Netflix continues to impress with the consistent quality of its original output. Between shows such as Bojack Horseman, House of Cards, Arrested Development, and W/ Bob & David; Netflix has taken a dramatic leap in controlling just how entertainment can be perceived, but that’s also due to the high quality of that entertainment. Netflix has yet another feather to add to its cap with the release of Master of None. Created by Aziz Ansari & Alan Yang, it also stars Aziz as Dev. More or less a filter for Aziz himself, Dev is a working actor in New York City and the series opens up with a failed attempt at a hookup with Rachel (Noel Wells) which sets the tone for the episode as well as the show itself.
While it’s easy at first blush to make a connection to Aziz’s previous role as Tom Haverford in Parks and Recreation, Dev is a very different man from the get-go. The first episode explores his flirtation with baby fever while babysitting his friend Amanda’s (Maria Dizzia) two children. While the show does follow a somewhat easy route in having the first episode be Dev’s attempt to corral two wild children, the episode’s wraparound theme of exploring the unexpected reality of being a parent versus the idealized version of it that Dev attaches himself to early on. That distance between reality and fantasy, while ever-so-slightly Tom Haverford-ish also ends up making him a touch more sympathetic in the early going. That being said, this is still a character played by Aziz Ansari, so there’s a bit of sly comedy going on.
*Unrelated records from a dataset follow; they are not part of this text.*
Computed values

magnesium titanium oxide MgTi2O4 (#160) by r2SCAN → mean atomic volume 10.9 Å3/atom
TaSbO4 (Pnna) by r2SCAN+rVV10 → mean atomic volume 13.5 Å3/atom [experiment: volume = 13.37 Å³/atom (diffraction)]
Be2GeSiN4 (#82) by r2SCAN → mean atomic volume 8.8 Å3/atom
niobium molybdenum oxide NbMo2O6 (#136) by r2SCAN → mean atomic volume 11.5 Å3/atom
Sr5Bi2Sb2 (Cmce) by r2SCAN → mean atomic volume 36.8 Å3/atom
lutetium aluminum garnet (LuAG) by r2SCAN → mean atomic volume 10.5 Å3/atom
intermetallic GaSn2Bi (#122) by r2SCAN+rVV10 → mean atomic volume 33.4 Å3/atom
Pr5GeSi2 (I4/mcm) by r2SCAN → mean atomic volume 27.6 Å3/atom
Al2SiSe (I-42d) by r2SCAN → mean atomic volume 23.4 Å3/atom
Sr4Ti5Si4O22 (C2/m) by r2SCAN → mean atomic volume 12.2 Å3/atom [experiment: volume = 12.09 Å³/atom (diffraction)]
SrPrCoO4 (I4mm) by r2SCAN+U → mean atomic volume 12.5 Å3/atom
cubic BAs (F-43m) by PBEsol → mean atomic volume 13.6 Å3/atom [experiment: volume = 13.63 Å³/atom (diffraction)]
potassium silver arsenide K3Ag3As2 (#166) by r2SCAN+rVV10 → mean atomic volume 26.8 Å3/atom [experiment: volume = 27.64 Å³/atom (diffraction)]
vanadium platinum carbide V2PtC (#194) by r2SCAN → mean atomic volume 11.7 Å3/atom
NiAs-type scandium monotelluride (#194) by vdW-DF3-opt2 → mean atomic volume 25.1 Å3/atom
sodium palladium oxide Na2PdO2 (#36) by HSE06+D3 → mean atomic volume 12.2 Å3/atom
ScFe2 (Fd-3m) by r2SCAN → mean atomic volume 14.5 Å3/atom [experiment: volume = 14.53 Å³/atom (diffraction)]
GdSeF (#129) by r2SCAN → mean atomic volume 18.3 Å3/atom
hafnium chromium silicide Hf2Cr3Si (#194) by r2SCAN → mean atomic volume 15.0 Å3/atom
Zr4Zn2O (P4/mmm) by r2SCAN → mean atomic volume 17.3 Å3/atom
sodium nickel hydride NaNi4H8 (#12) by r2SCAN → mean atomic volume 9.4 Å3/atom
Ni2FeSbO6 (R3) by r2SCAN+U → mean atomic volume 10.5 Å3/atom
cubic K2Sn2O3 by HSEsol → mean atomic volume 20.3 Å3/atom [experiment: K2Sn2O3 (R-3m): volume = 21.28 Å³/atom (diffraction)]
intermetallic BaIr2Ga2 (#129) by r2SCAN → mean atomic volume 20.1 Å3/atom
barium molybdenum oxide Ba2Mo3O10 (#12) by r2SCAN+rVV10 → mean atomic volume 13.3 Å3/atom
B2 YAu (Pm-3m) by r2SCAN → mean atomic volume 23.0 Å3/atom [experiment: volume = 22.54 Å³/atom (diffraction)]
lithium calcium germanate (#121) by r2SCAN → mean atomic volume 10.8 Å3/atom [experiment: volume = 10.89 Å³/atom (diffraction)]
La3GeN (Pm-3m) by r2SCAN+rVV10 → mean atomic volume 25.1 Å3/atom
lanthanum gadolinium oxide LaGdO2 (#166) by r2SCAN → mean atomic volume 15.9 Å3/atom
intermetallic Tb5Tl3 (#140) by r2SCAN → mean atomic volume 28.5 Å3/atom [experiment: Tb5Tl3 (P63/mcm): volume = 28.78 Å³/atom (diffraction)]
NaLa5Mg4W4O24 (Cm) by HSE06 → mean atomic volume 12.7 Å3/atom
intermetallic Y2Cu2Hg (#65) by r2SCAN → mean atomic volume 20.9 Å3/atom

While the regular supporting cast besides Arnold (Eric Wareheim) don’t play a major role: they acquit themselves well in the brief time we’re given for introductions. The children express themselves as rambunctious children are wont to do, and the best part of the episode is to watch as Dev’s excitement at getting to be the cool uncle is reduced to the role of tired victim. That being said, it all serves a purpose of defining just what the show is. While it is a comedy, it’s also an exploration of fairly personal themes. At first blush Dev is a single guy who wants easy routes through life, but like anyone else he’s feeling the weight of the future and wonders what could happen if he had a legacy. And as the end of the episode demonstrates, he’s not quite at the point of his life where he’s sure he can handle that sort of thing, which is aptly demonstrates towards the end. While it’s hard not to feel bad, that “I got to be honest, that looks pretty disgusting.” ending quote was a perfect place for Dev to show where he is.
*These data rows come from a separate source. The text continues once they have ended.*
First-principles data

DFT (r2SCAN) predicts that BaRhCoSnSi (Imm2) has an electronic density of states near the Fermi level (within about 0.2 eV) of 0.315 states/eV per atom.
hybrid DFT (HSE06) predicts that CdPb4S3Se2 (I4/mmm) has a unit-cell parameter a of 4.267 Å, a unit-cell edge length c of 29.67 Å, a mass density of 7.351 g cm⁻³ and an average nearest-neighbour interatomic distance of 2.765 Å.
DFT-LDA predicts that UAl2 (Fd-3m) (under uniaxial strain of +2.4% in the [001] direction) has a magnetic moment of 0.61 μ_B/atom.
SCAN+rVV10 predicts that ScPt6Zn (P4/mmm) has a volume per atom of 14.7 Å3/atom.
r²SCAN+rVV10 gives SnReS2Se2 (C2/m) a calculated energy gap of 0.00 eV.
mTASK gives Ir8Ni (I4/mmm) (under uniaxial strain of +1.5% in the [100] direction) an electronic density of states near the Fermi level (within about 0.2 eV) of 1.020 states/eV per atom.
hybrid DFT (HSE06) predicts that Ti8MgPdZn2 (I4/mmm) has an electronic density of states near the Fermi level (within about 0.4 eV) of 0.520 states/eV per atom.
MS1 gives C6H4F4Br2P2 (P-1) (at 1.5 GPa) a calculated energy gap of 2.85 eV.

First-principles data

Within r2SCAN+rVV10, the reaction Si-CH3 + NH3 → Si-NH2 + CH4 of one molecule with one Si-CH3 bond in porous carbon-doped oxide (SiCOH) with a methyl-to-silicon ratio of 2:3 (Si27C18O45H54 supercell) (at one 1.84 Å bond picked for a low transition state, with the attacked Si bonded to 3 O and 1 C, and the leaving C to 3 H and 1 Si at angles of 109°, 112° and 112° to the bond, before the molecule comes) (remark: the glass is a bond-switching model) is found to have a Bader charge of the attacked Si of 3.15 e and a Bader charge of the leaving C of -0.77 e.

In terms of whether the show is worth watching, that’s an easy answer. Several actually: Yes, absolutely, why aren’t you on Netflix now? Aziz Ansari is getting a well-deserved spotlight in pop culture at the moment, and part of that is the type of sympathy he’s capable of engendering with the questions his work asks, as well as the type of characters he can embody.While the first episode isn’t necessarily new, the execution comes from an interesting space, especially since the exploration of a character like Dev, one who basically is a filter for Aziz isn’t one Hollywood or most television has proven interested in. Being on the ground floor on a unique fount of humor such as this is one well-worth your time.
5 out of 5 Martinelli’s
- The smaller bits of humor are always a treat on shows like this. The sliding door on the taxi in particular is a great gag, and Master of None to my unending joy is as concerned with the minor inconveniences of daily life as I am.
- How do you all feel about the opening credits? I personally like that auteur-esque touch on the show.
- While some people are gonna rail on Dev for deciding to just reject that sandwich, Dev isn’t obligated. And it may well have been a better overall decision, and it’s funny. Though he could have just chosen to eat both one would suppose.